Kutná Hora is a small city in the historic region of Bohemia, in the Czech Republic. Nowadays a provincial town, Kutná Hora was the main challenger to Prague’s economic and cultural dominance up until the 13th century—a past visible in its beautiful, UNESCO-inscribed Old Town. But just outside the city center lurks something macabre: the Sedlec ossuary, more commonly known as the “Bone Church.”
The Sedlec ossuary in Kutná Hora is a place straight out of a horror movie. It also happens to be a Catholic chapel and the choice location for a photo shoot if you’re in a Death Metal band. But what makes this small chapel so interesting for tourists? The Bone Church is decorated almost entirely with bleached human bones. It receives roughly 200,000 visitors per year.
The ossuary, said to contain the bones of 40,000 to 70,000 people, was the product of the work of František Rint, who arranged the bones into chalices, chandeliers, and the coat of arms of the Schwarzenberg family in 1870. A crucified Jesus presides over the sordid arrangement of bones.
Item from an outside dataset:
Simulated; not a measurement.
{"material": "amorphous SiO₂/largely crystalline HfO₂ with an oxide layer of 50% Nb and 50% Tl", "family": "dipole layers between amorphous silica and largely crystalline hafnia", "design": {"dopant": "Nb", "codopant": "Tl", "share": 50}, "added_cations_1e14_per_cm2": {"Nb": 3.63, "Tl": 3.63}, "method": "Learned potentials made this structure. NEP89 quenched the two films, and PET-MAD relaxed them, and then, with every mass set to 25 u, melted the middle of the stack at 5000 K, held it at 3200 K for 4.5 ps, cooled it to 1400 K in 9 ps and then to 100 K, and relaxed it. r²SCAN at 500 eV (PAW, Γ point, dipole correction) then relaxed it for up to 12 steps, towards 0.12 eV/Å. Atoms tagged 0 stayed where the potentials put them, and those tagged 2 moved as one body. The undoped stacks' and crystalline oxides' values were calculated beforehand in the DFT code, with the same PAW files. A threshold shift is the vacuum step of a blank, which is the same stack with a layer of HfO₂, less this stack's.", "check_against_measurements": "This method missed its check: for six elements, differences between mean shifts were 0.32 V off, where 0.25 was allowed and predicting no change gives 0.44. That supports a large change's direction, and not its size. The other quantities are unchecked. No measured shift was compared for Nb. No measured shift was compared for Tl.", "limits": "There is no silicon channel, gate metal or fixed charge, and the layer was put at the interface by hand. The potentials have no explicit long-range electrostatics. PET-MAD's energies favour large dipoles more than r²SCAN's do, so it probably exaggerates differences between layers. The slab's free faces can set its gap. The melt's height is fixed by an assumed volume for each oxide, which the added thickness mostly repeats.", "note": "This is one small glass. Its step scatters from glass to glass by 0.6 to 1.2 V, depending on the layer, so only the mean of many is a prediction. A state's shares are as the DFT code divides it among the atoms, and another division would give other shares.", "zero_of_the_shifts": "The blank only adds HfO₂ to HfO₂, which should shift nothing, yet its vacuum step lies 0.26 ± 0.05 V from that of the stack with no layer, for an unknown cause. So the zero of these shifts is unsure by about that much, and those from the blank were mostly more negative than the measured ones.", "threshold_shift_of_all_cells_V": {"mean": -0.577, "standard_error": 0.077, "cells": 125, "mean_from_the_stack_with_no_layer": -0.313}, "r2SCAN": {"vacuum_step_hafnia_less_silica_eV": -0.606, "slab_gap_eV": 3.378, "highest_filled_state_shares": {"O": 0.96, "Si": 0.0, "Hf": 0.04, "Nb": 0.0, "Tl": 0.0}, "lowest_empty_state_shares": {"O": 0.33, "Si": 0.02, "Hf": 0.04, "Nb": 0.62, "Tl": 0.01}, "threshold_shift_V": -0.817, "largest_force_left_eV_per_angstrom": 0.127, "dopants": {"Nb": {"effective_coordination_number": 4.59, "oxygen_bond_angstrom": 1.917, "share_of_its_oxygens_on_Si": 0.37, "share_of_its_oxygens_on_Hf": 0.53}, "Tl": {"effective_coordination_number": 4.36, "oxygen_bond_angstrom": 2.736, "share_of_its_oxygens_on_Si": 0.56, "share_of_its_oxygens_on_Hf": 0.33}}, "Si_O_Si_bridges": 43, "oxygens_on_one_Si": 10, "O_O_bonds": 0}, "structure_from_the_learned_potentials": {"cell_angstrom": [10.5, 10.5, 30.0], "elements": "O O Si O O O O O O Si Si O Si Si Si O O O Si O O O Si O O O Si Si O O Si O O O Si O Si O O Si O O O O O Si O Si O Si Si O O Si Si Si O O O O O Si O O O O Si Si O O O O Hf Hf O Hf O O Hf O Hf O O Hf Hf O Hf O Hf O O O O O O Hf O O O O O Hf O Hf O O Hf Hf O O Hf O O O O O O O O O Hf O O O O Hf O O Hf Hf Hf O O Hf O Hf Hf O O O O O Hf O O Nb O O Nb O O Tl O Nb O Tl O O Nb O Tl O O Tl", "tags": "10000100011111010100010000011110100100011101110110011100100100010010101011121212111122212122221111112211112121212221212212112212111122222222112211111111111111111111", "positions_angstrom": [[5.356, 4.66, 10.435], [2.27, 1.735, 8.665], [4.449, 5.534, 6.467], [8.019, 7.15, 5.474], [8.524, 3.012, 6.699], [9.772, 5.639, 10.459], [5.318, 6.712, 5.726], [0.569, 9.319, 8.915], [6.514, 10.289, 7.965], [2.815, 0.748, 9.861], [2.798, 7.051, 12.187], [5.7, 8.763, 9.895], [9.932, 2.662, 12.989], [1.569, 0.475, 12.539], [6.81, 8.898, 8.782], [6.198, 4.854, 13.001], [5.598, 1.404, 6.102], [8.329, 9.04, 9.425], [6.651, 0.181, 6.367], [6.735, 7.722, 7.672], [9.37, 0.597, 8.118], [4.051, 8.323, 16.49], [8.494, 4.187, 7.812], [1.124, 5.967, 8.59], [9.398, 8.479, 7.165], [2.342, 7.92, 7.443], [1.857, 1.486, 7.077], [10.039, 3.992, 10.319], [4.108, 1.195, 10.771], [1.606, 7.177, 16.463], [4.963, 2.001, 14.933], [7.057, 4.287, 8.512], [1.267, 3.711, 16.118], [2.818, 5.676, 6.373], [5.484, 4.293, 8.857], [10.1, 3.918, 14.009], [4.62, 2.615, 6.6], [8.17, 0.663, 5.93], [8.886, 5.684, 7.395], [5.195, 8.526, 11.393], [0.799, 1.844, 12.979], [5.907, 7.108, 11.795], [1.88, 10.378, 6.845], [3.603, 8.29, 11.517], [9.429, 3.165, 11.531], [0.912, 5.805, 10.164], [4.791, 5.529, 8.062], [10.26, 4.15, 15.631], [5.468, 9.917, 12.221], [1.972, 9.331, 8.078], [1.638, 6.504, 7.123], [4.031, 3.18, 15.621], [3.093, 0.422, 13.04], [5.326, 5.51, 11.851], [9.27, 1.555, 6.795], [6.573, 7.714, 6.052], [1.546, 6.851, 11.168], [0.367, 1.914, 6.518], [4.869, 4.063, 5.867], [5.135, 1.912, 13.276], [4.868, 2.918, 8.201], [9.285, 6.987, 6.513], [3.149, 9.836, 9.07], [8.655, 1.76, 13.415], [9.59, 3.572, 8.84], [6.321, 9.27, 5.58], [4.501, 0.756, 12.322], [9.541, 9.507, 8.421], [1.587, 0.521, 10.913], [3.066, 2.214, 6.28], [1.167, 4.195, 10.466], [0.346, 6.641, 6.122], [6.168, 1.744, 19.202], [9.522, 3.284, 18.505], [10.235, 0.524, 20.867], [3.085, 0.691, 22.988], [3.518, 5.179, 17.548], [8.334, 9.782, 22.51], [1.179, 4.882, 20.287], [6.583, 7.378, 24.523], [8.454, 10.036, 20.356], [2.952, 1.595, 17.62], [10.034, 5.875, 20.918], [4.764, 8.626, 20.474], [10.084, 5.938, 23.0], [3.08, 4.564, 24.473], [8.338, 3.274, 24.096], [9.974, 5.707, 15.951], [4.836, 8.525, 24.094], [9.876, 8.451, 17.436], [1.336, 7.054, 22.707], [4.833, 1.809, 22.703], [4.835, 7.057, 22.705], [3.082, 9.815, 24.456], [8.651, 6.424, 18.45], [8.331, 6.85, 20.302], [1.442, 7.136, 19.065], [3.022, 8.178, 21.173], [6.662, 5.771, 20.89], [9.749, 8.425, 20.454], [10.083, 7.377, 24.522], [3.084, 5.938, 23.0], [0.234, 4.93, 18.406], [3.796, 10.289, 17.065], [2.27, 3.425, 19.162], [0.223, 1.785, 18.143], [6.584, 5.941, 22.997], [10.408, 10.389, 17.439], [10.088, 2.124, 24.516], [2.318, 7.388, 13.671], [8.334, 8.528, 24.094], [4.985, 3.274, 19.484], [8.339, 4.533, 22.517], [1.338, 1.808, 22.698], [1.33, 9.78, 22.509], [7.686, 2.902, 18.905], [6.587, 9.82, 24.466], [3.029, 5.47, 20.905], [4.84, 9.781, 22.51], [10.089, 4.566, 24.474], [1.299, 8.929, 20.547], [3.084, 2.121, 24.523], [0.06, 3.164, 20.335], [1.627, 9.895, 16.179], [4.83, 4.53, 22.517], [4.834, 3.274, 24.098], [6.683, 0.648, 20.787], [6.585, 4.567, 24.468], [3.26, 7.204, 17.889], [4.875, 5.011, 20.341], [1.405, 1.585, 19.886], [7.005, 8.477, 20.254], [8.333, 7.057, 22.705], [10.086, 0.689, 22.99], [6.584, 2.127, 24.519], [1.335, 8.524, 24.094], [6.584, 0.692, 22.991], [3.087, 7.374, 24.526], [10.084, 9.818, 24.465], [8.336, 1.808, 22.703], [1.278, 10.128, 18.963], [2.839, 0.632, 20.877], [1.337, 3.273, 24.096], [1.335, 4.529, 22.514], [4.757, 6.831, 19.362], [8.018, 1.294, 15.138], [9.133, 3.303, 16.422], [0.858, 9.724, 13.232], [1.264, 8.494, 14.882], [8.577, 0.058, 18.471], [3.788, 9.131, 18.863], [8.423, 6.056, 13.005], [4.451, 0.562, 15.383], [2.79, 3.438, 17.206], [5.552, 0.443, 17.89], [7.024, 8.605, 17.074], [3.734, 5.729, 12.184], [9.632, 0.715, 15.813], [10.473, 6.713, 17.537], [10.065, 8.132, 14.737], [5.787, 5.203, 15.421], [7.287, 10.234, 14.828], [6.455, 2.398, 15.523], [8.854, 9.375, 12.734]]}, "structure_after_r2SCAN": {"cell_angstrom": [10.5, 10.5, 30.0], "elements": "O O Si O O O O O O Si Si O Si Si Si O O O Si O O O Si O O O Si Si O O Si O O O Si O Si O O Si O O O O O Si O Si O Si Si O O Si Si Si O O O O O Si O O O O Si Si O O O O Hf Hf O Hf O O Hf O Hf O O Hf Hf O Hf O Hf O O O O O O Hf O O O O O Hf O Hf O O Hf Hf O O Hf O O O O O O O O O Hf O O O O Hf O O Hf Hf Hf O O Hf O Hf Hf O O O O O Hf O O Nb O O Nb O O Tl O Nb O Tl O O Nb O Tl O O Tl", "tags": "10000100011111010100010000011110100100011101110110011100100100010010101011121212111122212122221111112211112121212221212212112212111122222222112211111111111111111111", "positions_angstrom": [[5.381, 4.583, 10.438], [2.27, 1.735, 8.665], [4.449, 5.534, 6.467], [8.019, 7.15, 5.474], [8.524, 3.012, 6.699], [9.764, 5.512, 10.503], [5.318, 6.712, 5.726], [0.569, 9.319, 8.915], [6.514, 10.289, 7.965], [2.752, 0.725, 9.876], [2.752, 6.915, 12.13], [5.729, 8.677, 9.911], [9.729, 2.3, 12.906], [1.412, 0.137, 12.479], [6.81, 8.898, 8.782], [6.005, 4.696, 13.07], [5.598, 1.404, 6.102], [8.329, 9.042, 9.418], [6.651, 0.181, 6.367], [6.735, 7.722, 7.672], [9.37, 0.597, 8.118], [3.364, 7.82, 16.262], [8.494, 4.187, 7.812], [1.124, 5.967, 8.59], [9.398, 8.479, 7.165], [2.342, 7.92, 7.443], [1.857, 1.486, 7.077], [10.064, 3.876, 10.33], [4.008, 1.17, 10.823], [1.019, 6.621, 16.321], [4.638, 1.598, 15.047], [7.057, 4.287, 8.512], [0.893, 3.315, 16.189], [2.818, 5.676, 6.373], [5.484, 4.293, 8.857], [9.925, 3.526, 13.947], [4.62, 2.615, 6.6], [8.17, 0.663, 5.93], [8.886, 5.684, 7.395], [5.156, 8.41, 11.387], [0.536, 1.402, 13.011], [5.839, 6.985, 11.82], [1.88, 10.378, 6.845], [3.564, 8.157, 11.479], [9.462, 2.902, 11.425], [0.883, 5.722, 10.149], [4.791, 5.529, 8.062], [9.92, 3.672, 15.577], [5.365, 9.819, 12.19], [1.972, 9.331, 8.078], [1.638, 6.504, 7.123], [3.702, 2.74, 15.78], [2.935, 0.17, 12.972], [5.252, 5.393, 11.866], [9.27, 1.555, 6.795], [6.573, 7.714, 6.052], [1.477, 6.794, 11.14], [0.367, 1.914, 6.518], [4.869, 4.063, 5.867], [4.903, 1.704, 13.404], [4.868, 2.918, 8.201], [9.285, 6.987, 6.513], [3.149, 9.836, 9.07], [8.346, 1.522, 13.217], [9.59, 3.572, 8.84], [6.321, 9.27, 5.58], [4.348, 0.604, 12.339], [9.541, 9.507, 8.421], [1.491, 0.419, 10.864], [3.066, 2.214, 6.28], [1.188, 4.116, 10.425], [0.346, 6.641, 6.122], [5.401, 1.269, 18.984], [8.853, 2.68, 18.321], [9.411, 0.003, 20.672], [2.291, 0.155, 22.763], [2.95, 4.749, 17.815], [7.541, 9.246, 22.285], [0.386, 4.323, 20.122], [5.79, 6.841, 24.298], [7.659, 9.513, 20.121], [2.37, 1.055, 17.545], [9.245, 5.362, 20.694], [3.986, 8.293, 20.285], [9.29, 5.402, 22.775], [2.287, 4.028, 24.248], [7.544, 2.738, 23.871], [9.416, 5.202, 15.811], [4.042, 7.989, 23.869], [9.222, 7.928, 16.956], [0.542, 6.518, 22.482], [4.039, 1.273, 22.478], [4.041, 6.52, 22.48], [2.289, 9.278, 24.231], [7.93, 6.016, 18.219], [7.5, 6.316, 20.105], [0.651, 6.651, 18.867], [2.266, 7.688, 20.939], [5.85, 5.195, 20.612], [8.912, 7.88, 20.257], [9.289, 6.84, 24.297], [2.291, 5.401, 22.775], [-0.553, 4.384, 18.259], [3.182, 9.782, 16.865], [1.535, 2.845, 19.116], [-0.399, 1.213, 18.0], [5.79, 5.405, 22.772], [9.801, 9.846, 17.246], [9.295, 1.588, 24.291], [2.305, 7.111, 13.65], [7.541, 7.992, 23.87], [4.175, 2.812, 18.973], [7.546, 3.997, 22.292], [0.545, 1.272, 22.473], [0.536, 9.244, 22.284], [6.997, 2.294, 18.665], [5.793, 9.284, 24.241], [2.243, 4.998, 20.67], [4.046, 9.245, 22.285], [9.296, 4.03, 24.249], [0.467, 8.268, 20.387], [2.291, 1.585, 24.298], [-0.718, 2.61, 20.17], [1.121, 9.409, 16.086], [4.036, 3.994, 22.292], [4.04, 2.737, 23.873], [5.889, 0.147, 20.56], [5.791, 4.031, 24.243], [2.564, 6.793, 17.76], [4.024, 4.601, 19.921], [0.63, 0.995, 19.814], [6.223, 7.97, 20.079], [7.539, 6.521, 22.48], [9.293, 0.153, 22.765], [5.791, 1.591, 24.294], [0.541, 7.988, 23.869], [5.791, 0.155, 22.766], [2.293, 6.838, 24.301], [9.29, 9.282, 24.24], [7.542, 1.272, 22.478], [0.5, 9.539, 18.887], [2.197, 0.147, 20.675], [0.544, 2.737, 23.871], [0.541, 3.993, 22.29], [4.059, 6.512, 19.235], [7.662, 0.938, 14.914], [8.736, 2.758, 16.205], [0.767, 9.306, 13.075], [1.01, 7.944, 14.803], [7.956, -0.564, 18.215], [2.967, 8.684, 18.63], [8.38, 5.715, 13.019], [4.06, 0.142, 15.324], [2.393, 2.906, 17.325], [4.937, -0.198, 17.824], [6.388, 8.276, 16.696], [3.641, 5.572, 12.052], [9.224, 0.217, 15.56], [9.73, 6.222, 17.414], [9.875, 7.536, 14.318], [5.598, 4.761, 15.476], [6.886, 9.912, 14.569], [6.128, 1.887, 15.683], [8.802, 9.05, 12.536]]}, "run_times": ["melt and quench of 2 cells with the learned potential PET-MAD, 64 runs (164 atoms): 2,164 to 11,485 s each on 4 vCPUs (AMD EPYC, Intel Xeon).", "r²SCAN relaxation, 126 runs (164 atoms): 118 to 1,470 s each on 16 vCPUs (AMD EPYC, Intel Xeon).", "HSE06 single point, 4 runs (164 atoms): 446 to 1,003 s each on 16 vCPUs (AMD EPYC, Intel Xeon)."]}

The massive amount of remains in the small cemetery around the chapel was owed to the spreading of soil from the Holy Land brought back by a monk in the 13th century, which made the cemetery a much-coveted resting ground for believers from Bohemia and beyond. The Black Plague and the Hussite wars greatly decimated the population, with their remains being deposited in the chapel until Rint was commissioned with the rearrangement of the bones into their current state.
A macabre place to say the least, its purpose is said to be encouraging reflection on mortality, much according to the understanding of Vanitas in medieval Christian art.
Kutná Hora is about 80 kilometers east of Prague. Buses leave from the bus station (right next to the train station) throughout the day. Tickets are cheap too, so this town is ideal for a day trip.